Leading Through Banking's Era of Exhaustion
Thailand's banks are modernising. The real cost is time.
5/10/20261 min read
This is the structured proceedings of a closed-door executive luncheon convened in Bangkok on 26 March 2026 by The Leaders Roundtables (TLR) and 3A Ventures (3AV), in partnership with Temenos. The session brought together senior banking and technology leaders from Thailand and the wider ASEAN region to examine shared operational and strategic pressures facing the sector.
Five principal tensions shaped the conversation:
ROI accountability versus the long runway of transformation investment. Boards are asking harder questions. Examples of a major Singapore bank spending USD 20 million on AI with no clear ROI, and a leading Australian bank spending over 1.7 billion Australian dollars in IT with limited tangible outcomes, reflect a sector-wide challenge. Thailand's boards have not yet demanded immediate answers, but that moment is approaching.
Core modernisation versus the instinct to leave the core alone. CIOs consistently prefer to focus on channels, data, and orchestration, keeping the core untouched. But end-of-support timelines, the dwindling COBOL talent pool, and regulatory pressure emerging in neighbouring markets are beginning to force the issue.

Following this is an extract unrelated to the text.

DFT results

[DFT (r2SCAN)] tetragonal MnPd7As2Te2 (space group I4/mmm, no. 139): mean net atomic charge of Mn from Bader analysis = 0.96 e, mean net atomic charge of Pd from Bader analysis = -0.22 e, mean net atomic charge of As from Bader analysis = 0.19 e, mean net atomic charge of Te from Bader analysis = 0.11 e
[DFT (r2SCAN)] monoclinic Ca3Cu4Ga2 (space group C2/m, no. 12): mean net atomic charge of Ca from Bader analysis = 1.35 e, mean net atomic charge of Cu from Bader analysis = -0.70 e, mean net atomic charge of Ga from Bader analysis = -0.63 e
[r2SCAN+rVV10] monoclinic In5Sn2Bi5 (space group C2/m, no. 12): mean net atomic charge of In from Bader analysis = 0.14 e, mean net atomic charge of Sn from Bader analysis = 0.00 e, mean net atomic charge of Bi from Bader analysis = -0.14 e
[r2SCAN+rVV10] triclinic C27H29NO6S (space group P1, no. 1): mean net atomic charge of C from Bader analysis = 0.14 e, mean net atomic charge of H from Bader analysis = 0.07 e, mean net atomic charge of O from Bader analysis = -1.21 e, mean net atomic charge of N from Bader analysis = -1.11 e, mean net atomic charge of S from Bader analysis = 2.59 e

Cloud optionality versus cost and sovereignty concerns. Pure public cloud strategies adopted three to five years ago are being revisited. Institutions are beginning to repatriate workloads on-premise, not for geopolitical reasons, but because the economics no longer work. All active RFPs in Thailand explicitly exclude pure public cloud dependency.

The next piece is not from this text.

Calculated properties

Crystal	Symmetry	Case	Method	Directionally averaged tensile surface stress [N/m]
Zr2SbP	P63/mmc	(10-10) surface, ending in Sb (out of Zr2Sb) over 2 Zr (out of Zr2Sb) and 2 P	r2SCAN	0.4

Platform breadth versus the one-trick pony risk. Specialist solutions that do one thing well cannot serve the full complexity of an established bank. The next decade requires betting on platforms with both modern architecture and functional depth.
Change velocity versus system fragility. The average timeline to implement a standard business requirement is around six months. Failed vendor engagements have cost institutions two years of lost opportunity. Even minor system changes can cascade into major operational disruptions.